Run Settings
Model
Choose the foundational model for your task. Models vary in capabilities (reasoning, creativity), context window size, speed, and cost.
Considerations:
- Capability: Pro versions generally offer superior reasoning and instruction following. "Preview" or "Experimental" models offer the latest features but may change.
- Use Cases:
- Flash: Ideal for high-volume, low-latency tasks (e.g., quick summarization, chat).
- Pro: Good for complex tasks requiring deep understanding (e.g., detailed analysis, creative content).
- Context Window: The amount of information (text, images, etc.) the model can process. Larger is better for complex prompts or long documents.

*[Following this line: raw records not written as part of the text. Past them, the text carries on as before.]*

Relaxed surfaces of NbScCoAl3 (P63mc)

Miller indices refer to the conventional cell with roughly a = 5.2 Å, c = 8.2 Å. A slab's termination, or an adsorbate's site, needn't be the most stable one. Unless it was free, the lattice is the bulk crystal's, which may come from another functional.

A (10-10) slab (18 Al, 6 Co, 6 Nb and 6 Sc atoms, net moment 13.2 μB), relaxed in r2SCAN:
36
Lattice="5.1989 0 0 0 8.0781 0 0 0 26.9063" pbc="T T F"
Al 2.599 5.969 7.391
Sc 0 7.532 7.545
Nb 0 4.518 7.762
Al 1.288 2.033 8.172
Al 3.911 2.033 8.172
Co 2.599 0.033 8.888
Co 2.599 4.019 8.923
Al 1.32 6.091 9.699
Al 3.879 6.091 9.699
Al 2.599 2.007 10.431
Nb 0 0.491 10.475
Sc 0 3.559 10.506
Nb 2.599 4.523 11.951
Al 0 6.096 11.963
Sc 2.599 7.578 11.972
Al 1.299 2.03 12.705
Al 3.9 2.03 12.705
Co 0 4.054 13.429
Co 0 0.015 13.477
Al 1.299 6.069 14.201
Al 3.9 6.069 14.201
Al 0 2.057 14.944
Sc 2.599 3.539 14.934
Nb 2.599 0.484 14.955
Nb 0 4.53 16.431
Sc 0 7.598 16.4
Al 2.599 6.046 16.475
Al 1.32 2.052 17.208
Al 3.879 2.052 17.208
Co 2.599 4.072 18.019
Co 2.599 8.058 17.984
Al 1.288 6.072 18.734
Al 3.911 6.072 18.734
Nb 0 0.479 19.145
Sc 0 3.493 19.362
Al 2.599 1.93 19.516

A (20-21) slab (30 Al, 10 Co, 10 Nb and 10 Sc atoms, net moment 18.5 μB), relaxed in r2SCAN with the first 20 atoms held:
60
Lattice="5.1989 0 0 2.5994 16.7719 0 0 0 25.2457" pbc="T T F"
Co 5.199 15.564 10.703
Al 2.599 5.034 10.889
Sc 2.599 10.783 10.929
Al 3.903 13.421 10.883
Al 6.495 13.421 10.883
Sc 5.199 6.489 11.29
Co 2.599 2.682 11.787
Nb 2.599 15.634 12.28
Nb 5.199 11.34 12.642
Al 2.599 0.339 12.688
Al 3.896 8.723 12.694
Al 6.502 8.723 12.694
Co 2.599 6.573 12.871
Sc 5.199 1.793 13.097
Al 1.303 4.431 13.051
Al 3.896 4.431 13.051
Al 2.599 12.815 13.057
Sc 5.199 14.271 13.459
Co 2.599 10.464 13.956
Nb 5.199 6.644 14.449
Al 5.199 1.284 8.135
Co 5.199 3.687 8.234
Al 3.882 9.849 8.391
Al 6.515 9.849 8.391
Nb 5.199 16.579 8.411
Al 5.199 13.87 8.524
Al 1.282 5.715 8.641
Al 3.917 5.715 8.641
Nb 2.599 12.369 8.575
Sc 2.599 2.92 8.749
Co 5.199 7.773 8.915
Sc 2.599 15.398 9.163
Co 5.199 11.669 9.553
Nb 2.599 7.784 9.963
Nb 5.199 3.509 10.467
Al 1.282 0.945 10.554
Al 3.917 0.945 10.554
Al 5.199 9.426 10.583
Nb 2.599 2.365 14.787
Al 2.599 8.131 14.855
Al 3.883 16.527 14.895
Al 6.515 16.527 14.895
Co 2.599 14.364 15.03
Al 5.199 3.716 15.18
Sc 5.199 9.624 15.228
Al 3.916 12.227 15.21
Al 6.482 12.227 15.21
Sc 2.599 5.344 15.63
Co 5.199 1.489 16.219
Nb 5.199 14.484 16.536
Co 5.199 5.588 16.686
Nb 2.599 10.212 16.76
Al 1.296 7.628 17.113
Al 3.903 7.628 17.113
Al 2.599 15.891 17.13
Sc 2.599 0.688 17.333
Al 1.291 3.372 17.371
Al 3.908 3.372 17.371
Al 5.199 11.586 17.481
Sc 2.599 13.1 17.64

A (10-11) slab (18 Al, 6 Co, 6 Nb and 6 Sc atoms, net moment 15.6 μB), relaxed in r2SCAN with the first 12 atoms held:
36
Lattice="5.1989 0 0 2.5994 9.2481 0 0 0 26.1244" pbc="T T F"
Al 1.303 2.74 11.383
Al 3.896 2.74 11.383
Co 2.599 4.864 11.71
Al 3.896 6.996 12.042
Al 6.502 6.996 12.042
Nb 2.599 0.304 12.605
Nb 5.199 4.563 13.26
Al 5.199 1.641 13.355
Co 2.599 8.393 13.677
Al 2.599 5.903 14.003
Sc 2.599 2.962 14.086
Sc 5.199 7.221 14.742
Al 3.945 4.981 7.463
Al 6.453 4.981 7.463
Co 5.199 6.974 8.121
Al 3.878 9.162 8.159
Al 6.519 9.162 8.159
Nb 5.199 2.409 8.775
Nb 2.599 6.756 9.135
Al 2.599 3.792 9.35
Co 2.599 1.365 9.697
Sc 5.199 5.118 10.162
Al 5.199 8.172 10.154
Sc 5.199 0.151 10.86
Al 1.313 0.553 15.324
Al 3.886 0.553 15.324
Co 5.199 2.649 15.711
Al 3.908 4.782 15.956
Al 6.489 4.782 15.956
Nb 2.599 7.447 16.453
Nb 2.599 2.474 17.136
Al 5.199 8.664 17.446
Co 5.199 6.263 17.507
Sc 5.199 0.892 17.891
Al 5.199 3.773 18.053
Sc 2.599 5.371 18.453

A (11-22) slab (30 Al, 10 Co, 10 Nb and 10 Sc atoms, net moment 16.2 μB), relaxed in r2SCAN with the first 22 atoms held:
60
Lattice="9.0047 0 0 0 9.6065 0 0 0 25.0002" pbc="T T F"
Co 0 0.583 10.727
Al 3.754 2.99 10.726
Al 8.256 2.986 10.732
Co 4.502 5.386 10.727
Al 0.748 7.793 10.726
Al 5.251 7.789 10.732
Nb 6.003 0.996 10.993
Nb 7.504 5.8 10.993
Al 1.497 2.285 11.822
Al 3.006 7.088 11.822
Sc 6.003 3.555 12.639
Sc 7.504 8.358 12.639
Al 3.754 1.579 12.918
Al 8.256 1.583 12.912
Co 0 3.98 12.912
Al 0.748 6.383 12.918
Al 5.251 6.387 12.912
Co 4.502 8.783 12.912
Nb 3.002 4.393 13.178
Nb 1.501 9.196 13.178
Al 5.999 0.878 14.008
Al 7.508 5.681 14.008
Al 3.009 0.468 7.615
Al 1.493 5.271 7.615
Sc 7.517 1.474 8.368
Sc 5.99 6.277 8.368
Al 3.669 4.297 8.495
Al 8.327 4.334 8.512
Al 0.834 9.101 8.495
Al 5.18 9.137 8.512
Co 4.544 1.863 8.802
Co 8.964 6.666 8.802
Nb 1.475 2.338 8.886
Nb 3.027 7.142 8.886
Al 6.005 3.672 9.646
Al 7.503 8.475 9.646
Sc 2.985 0.116 10.521
Sc 1.518 4.919 10.521
Sc 1.488 2.162 14.829
Sc 3.014 6.965 14.829
Al 3.762 0.114 15.075
Al 8.236 0.054 15.06
Al 0.741 4.917 15.075
Al 5.271 4.857 15.06
Co 4.386 2.506 15.26
Co 0.116 7.309 15.26
Nb 7.535 2.982 15.39
Nb 5.972 7.785 15.39
Al 3.029 4.426 16.316
Al 1.473 9.229 16.316
Co 8.858 1.492 16.882
Co 4.649 6.295 16.882
Sc 6.041 0.797 17.008
Sc 7.466 5.6 17.008
Nb 3.17 1.774 17.234
Nb 1.332 6.577 17.234
Al 5.354 3.596 17.335
Al 8.153 8.399 17.335
Al 0.708 3.69 17.431
Al 3.795 8.493 17.431

A (21-30) slab (36 Al, 12 Co, 12 Nb and 12 Sc atoms, net moment 24 μB), relaxed in r2SCAN:
72
Lattice="8.0781 0 0 0 13.7549 0 0 0 26.237" pbc="T T F"
Al 5.843 10.653 7.625
Al 1.748 8.825 7.936
Sc 7.545 12.805 8.425
Al 2.167 11.321 8.582
Nb 4.535 12.89 8.684
Al 6.021 1.509 9.074
Al 6.183 8.492 9.116
Co 4.052 9.791 9.075
Co 0.016 10.161 9.125
Sc 3.506 7.047 9.425
Al 2.019 13.722 9.462
Nb 0.484 7.069 9.684
Sc 7.575 3.855 9.987
Nb 4.539 3.74 10.174
Al 6.003 10.857 10.151
Al 2.049 2.424 10.297
Al 2.038 9.427 10.396
Co 4.042 0.954 10.542
Co 0.062 0.929 10.581
Al 6.039 6.334 10.622
Al 2.047 4.927 10.898
Al 6.098 13.308 10.943
Nb 0.457 11.771 11.156
Sc 3.553 11.803 11.278
Al 6.109 1.961 11.667
Nb 4.517 8.882 11.708
Sc 7.591 8.873 11.763
Al 2.06 0.488 12.013
Al 2.06 7.377 11.993
Co 0.02 5.888 12.103
Co 4.064 5.892 12.122
Al 6.089 4.427 12.467
Al 6.086 11.369 12.71
Nb 0.5 2.925 12.77
Sc 3.569 2.95 12.801
Al 2.037 9.831 12.981
Al 6.076 6.871 13.256
Sc 7.608 13.753 13.436
Nb 4.539 0.023 13.467
Al 2.047 5.333 13.527
Al 2.05 12.276 13.77
Co 0.025 10.81 14.115
Co 4.059 10.815 14.134
Al 6.099 2.459 14.224
Al 6.099 9.325 14.244
Nb 0.478 7.821 14.529
Sc 3.552 7.83 14.474
Al 2.07 0.986 14.57
Sc 7.592 4.899 14.959
Nb 4.496 4.931 15.081
Al 2.059 3.394 15.294
Al 6.086 11.776 15.339
Al 2 10.368 15.615
Co 0.003 1.993 15.695
Co 4.101 2.019 15.656
Al 6.077 7.275 15.841
Al 6.088 0.524 15.94
Al 1.964 5.846 16.086
Nb 0.5 12.963 16.063
Sc 3.536 12.848 16.25
Nb 4.523 9.633 16.553
Al 6.058 2.98 16.775
Sc 7.545 9.655 16.812
Co 4.056 6.542 17.112
Al 2.144 8.211 17.121
Al 1.981 1.438 17.163
Co 0.013 6.912 17.162
Nb 0.496 3.812 17.553
Al 6.206 5.381 17.655
Sc 3.506 3.898 17.812
Al 5.787 7.878 18.301
Al 1.804 6.05 18.612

- Speed & Cost: Flash models are faster and often cheaper. Pro models are more powerful but may have higher latency/cost.
Token count 0 / 1,048,576
Tracks tokens used by your input (prompt, files) against the model's limit. 1 token ≈ 4 chars or 0.75 words in English.
Understanding Tokens:
- Both your input (prompt, files, images) and the model's output consume tokens.
- Exceeding limits causes errors or truncated output. Monitor closely, especially with large inputs.
- Images also consume tokens, varying by size/complexity.
- Pitfall: Forgetting that system instructions and previous conversation turns also count towards tokens in multi-turn scenarios.
Temperature
Controls output randomness. Low = focused & deterministic. High = creative & diverse. Affects token probability scaling.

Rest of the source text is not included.